Algiers Airport Trolley OBB Dataset

A hybrid synthetic and real-world dataset for robust Oriented Bounding Box (OBB) detection of airport logistics assets, featuring a Digital Twin of Algiers International Airport.

View on GitHub

Airport trolleys with bounding boxes visualization

About the Dataset

Understanding the challenge and our solution

The Problem

The sim-to-real gap remains a significant challenge in computer vision applications for airport logistics. Existing datasets lack robust CCTV-based surveillance footage that realistically captures the complexity of airport environments. This gap has hindered the development of robust models for detecting and tracking luggage trolleys in real-world deployment scenarios.

Our Solution

The Algiers Airport Trolley OBB Dataset bridges this gap by combining comprehensive synthetic pre-training data generated from a high-fidelity Digital Twin of Algiers International Airport with a carefully curated set of real-world testing data. This hybrid approach ensures models trained on our dataset demonstrate superior generalization capabilities in production environments.

Dataset Distribution & Statistics

Key metrics and composition of the dataset

Total Images

4,500+

High-resolution annotated images

Annotated Trolleys

44,500+

Oriented Bounding Box annotations

Format

YOLO OBB

Standard for rotated object detection

Data Composition

Synthetic Data

3,248 images (71.3%)

Real Data

1,305 images (28.7%)

About the Research

Automated logistical monitoring in airports is frequently bottlenecked by the high cost, privacy concerns, and strict security regulations associated with collecting large-scale CCTV data.

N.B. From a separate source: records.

Calculated properties

With DFT-PBEsol, we obtain for monoclinic CoMnS₃ [P2₁/m] a DOS near EF (about ±0.2 eV) of 0.453 states/eV per atom, a spin polarization around the Fermi energy of -20.98 %, a GH of 54.01 GPa, a Young's modulus E in the Hill approximation of 134.0 GPa, a largest on-site spin moment of 2.182 μB and a polycrystalline Poisson's ratio ν (Hill average) of 0.241. Calculations on the hexagonal YAuSi(101̄0) surface [P6̄2m] (12.0 Å film) with DFT-PBEsol yield a DOS near EF (about ±0.2 eV) of 0.375 states/eV per atom. Calculations on the orthorhombic MoAl₂(001) surface [Cmcm] (9.2 Å film) with DFT (LDA) yield a DOS near EF (about ±0.2 eV) of 0.701 states/eV per atom. With hybrid DFT (HSE06), we obtain for the (010) surface of RaN2 [C2/c] (4.5 Å film) a DOS near EF (about ±0.2 eV) of 0.354 states/eV per atom. Calculations on the (010) surface of Ag2CuAl2 [Imm2] (3.8 Å film) with hybrid DFT (HSE06) (remark: doubtful) yield a DOS near EF (about ±0.2 eV) of 0.308 states/eV per atom. With DFT (r2SCAN), we obtain for a (100)-oriented slab of Pd₄Au₄Ag (about 8 Å thick (on the ordered crystal's own axes), with Ni for the outermost Au) a DOS near EF (about ±0.2 eV) of 0.733 states/eV per atom, a spin polarization around the Fermi energy of -63.93 % and a largest on-site spin moment of 1.198 μB. With DFT (r2SCAN), we obtain for the tetragonal Hf₄AlP(100) surface [I422] (6.5 Å film) a DOS near EF (about ±0.2 eV) of 0.636 states/eV per atom. With r2SCAN+rVV10, we obtain for the (001) surface of CrNi2 [I4/mmm] (5.3 Å film) a DOS near EF (about ±0.2 eV) of 1.295 states/eV per atom. With mBEEF, we obtain for the cubic ZrTiMoPd(110) surface [F4̄3m] (6.8 Å film) a DOS near EF (about ±0.2 eV) of 0.952 states/eV per atom. Calculations on hexagonal CaCuSn [P6̄2m] with DFT-PBEsol yield a DOS near EF (about ±0.2 eV) of 0.425 states/eV per atom, a GH of 36.17 GPa, a Young's modulus E in the Hill approximation of 90.75 GPa, a C11 of 109.4 GPa, a C12 of 37.37 GPa and a C13 of 45.02 GPa. With DFT-PBEsol, we obtain for the orthorhombic CoNi₂B(110) surface [Cmcm] (7.8 Å film) a DOS near EF (about ±0.2 eV) of 1.009 states/eV per atom, a spin polarization around the Fermi energy of -52.13 % and a largest on-site spin moment of 1.584 μB. Calculations on the orthorhombic Ta₂Pd(001) surface [Fmmm] (12.8 Å film) with MS0 yield a DOS near EF (about ±0.2 eV) of 0.969 states/eV per atom. With DFT (r2SCAN), we obtain for the orthorhombic ZrInSb₂(010) surface [Amm2] (4.0 Å film) a DOS near EF (about ±0.2 eV) of 0.833 states/eV per atom. With DFT (LDA), we obtain for the (110) surface of ScAuAgGa [F-43m] (9.2 Å film) a DOS near EF (about ±0.2 eV) of 0.541 states/eV per atom. With hybrid DFT (HSE06), we obtain for the orthorhombic SrNi₄P₂(110) surface [Cmmm] (14.9 Å film) a DOS near EF (about ±0.2 eV) of 0.463 states/eV per atom. With DFT-PBEsol, we obtain for the cubic TaMn₂Si(110) surface [Fm3̄m] (4.1 Å film) a DOS near EF (about ±0.2 eV) of 0.809 states/eV per atom, a spin polarization around the Fermi energy of -33.57 % and a largest on-site spin moment of 1.657 μB.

Simulation summary

compound  functional  remark  barrier height from the adsorbed reactant to the transition state [eV]
the reaction AlH(N(CH3)3)* → AlH* + N(CH3)3* on Al-terminated γ-TiAl(110)  r²SCAN+rVV10//rev-vdW-DF2  the same calculation in rev-vdW-DF2 missed its lab check; the slab's lower magnetic state isn't used  0.49
SiClI(ads) → SiI(ads) + Cl(ads) on Si-terminated NiSi2(111)  r²SCAN+rVV10//rev-vdW-DF2  the same calculation in rev-vdW-DF2 missed its lab check  0.22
First-principles data

Task: estimate the hybrid DFT (HSE06) result for Ge3C [Imm2].
Answer: theoretical E_gap 0.00 eV

Q: What does DFT (r2SCAN) give for MgZr2Pt(110) [P4mm, no. 99] (7.0-Å-thick slab)?
A: The theoretical E_gap is 0.00 eV.

Task: estimate the r²SCAN+rVV10 result for VWPd4(101) [P4/mmm, no. 123] (10.6-Å-thick slab).
Answer: theoretical E_gap 0.00 eV

Q: What does HISS give for V4N3(100) [I4/mmm, no. 139] (8.1-Å-thick slab)?
A: The theoretical E_gap is 0.00 eV.

Q: What does hybrid DFT (HSE06) give for MgYAu4Zn2(11-20) [R-3m, no. 166] (6.7-Å-thick slab)?
A: The theoretical E_gap is 0.00 eV.

Task: estimate the DFT (PBEsol) result for a (10-10) film of Mg3Sc3Pd2Au (about 12 Å thick (on the ordered crystal's own axes)).
Answer: theoretical E_gap 0.00 eV

Q: What does PBEsol+DMFT give for Ru3Al2B2(100) [Cmmm, no. 65] (7.6-Å-thick slab)?
A: The theoretical E_gap is 0.00 eV.

Task: estimate the hybrid DFT (HSE06) result for CrCu8 [I4/mmm, no. 139].
Answer: theoretical E_gap 0.00 eV

Q: What does DFT (PBEsol) give for the (001) surface of Ni4Au3 [I4/mmm] (12.1 Å film)?
A: The theoretical E_gap is 0.00 eV.

Task: estimate the HISS result for the (010) surface of HgZn3STe3 [Amm2] (21.2 Å film).
Answer: theoretical E_gap 1.28 eV

Task: estimate the DFT-LDA result for a nanosheet of PbZnSeTe [P3m1, no. 156] (3 monolayers).
Answer: theoretical E_gap 0.43 eV

Task: estimate the DFT (r2SCAN) result for Zr2Ir6B(111) [Fm-3m, no. 225] (4.6-Å-thick slab).
Answer: theoretical E_gap 0.00 eV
formula & system & theory & remark & s-orbital spin population in the atom's PAW sphere [electrons] & p component of the local spin magnetization in the PAW sphere [electrons] & d spin density integrated over the atom's PAW sphere [electrons] \\
\hline
low-density a-InGaZnO$_4$ model with ρ = 4.75 g·cm⁻³ & In atom (neighbours O at 2.12, 2.12, 2.16, 2.20 and 2.20 Å; nearest metal Zn at 2.98 Å; 5.64 Å from the defect) at an O vacancy holding one H (charge 0; as H on metal; the missing O was bonded to 2 Ga and 1 Zn; nearest metals Zn at 1.7 Å, Ga at 1.7 Å, Ga at 2.7 Å, Ga at 3.6 Å and In at 3.8 Å) & LAK on r²SCAN geometries & a learned potential made the glass; it may ionize in a larger cell; this form is never the stable one in HSE06 & 0.012 & 0.008 & 0.007 \\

"To overcome this data scarcity, our research introduces a highly data-efficient framework leveraging a synthetic Digital Twin of the Algiers International Airport."

By generating a massive, automatically annotated synthetic dataset of luggage trolleys, we solve the geometric challenges of detecting dense, nested, and overlapping objects using Oriented Bounding Boxes (OBB). This paper systematically evaluates how synthetic data can bridge the "Sim-to-Real" domain gap.

Experimental Design

We evaluated a YOLO-OBB architecture across varying subsets of real-world data (5% to 50%), benchmarking three domain adaptation strategies:

Strategy A: Linear Probing

Pre-training on synthetic data and fine-tuning only the prediction head (frozen backbone) on real data.

Strategy B: Full Fine-Tuning

Pre-training on synthetic data and updating the entire network (unfrozen backbone) on real data.

Strategy C: Mixed Training

Training from scratch using a combined dataset of full synthetic data + incremental fractions of real data.

Key Findings

The Data Efficiency Multiplier

Mixed Training achieved a 0.73 mAP score using only 30% of available real data. This outperformed a Real-Only baseline trained on 40% data, translating to a 25% reduction in manual annotation effort.

Bridging the Texture Gap

Linear Probing performed poorly, revealing that while synthetic data teaches excellent geometry (shape/orientation), the backbone must be unfrozen to learn real-world textures (lighting, reflections).

The Recall Advantage

While Mixed Training dominated in low-data regimes (5–30%), Full Fine-Tuning achieved the highest overall Recall (91.1%) once the real-world data fraction reached 50%.

Conclusion

Blending Digital Twin synthetic data with a small, strategic subset of real-world data provides a highly scalable pathway for deploying robust computer vision systems, significantly reducing setup costs and labeling burdens.

Citation

Please cite this dataset in your research

@dataset{algiers_airport_trolley_2026,
  title={Evaluating Synthetic Data for Baggage Trolley Detection in Airport Logistics},
  author={Abdeldjalil Taibi,Mohmoud Badlis,Amina Bensalem,Belkacem Zouilekh,and Mohammed Brahimi},
  year={2026},
  institution={National Higher School of Artificial Intelligence},
  note={Available at https://github.com/djallilou13/yolo-obb-experiments}
}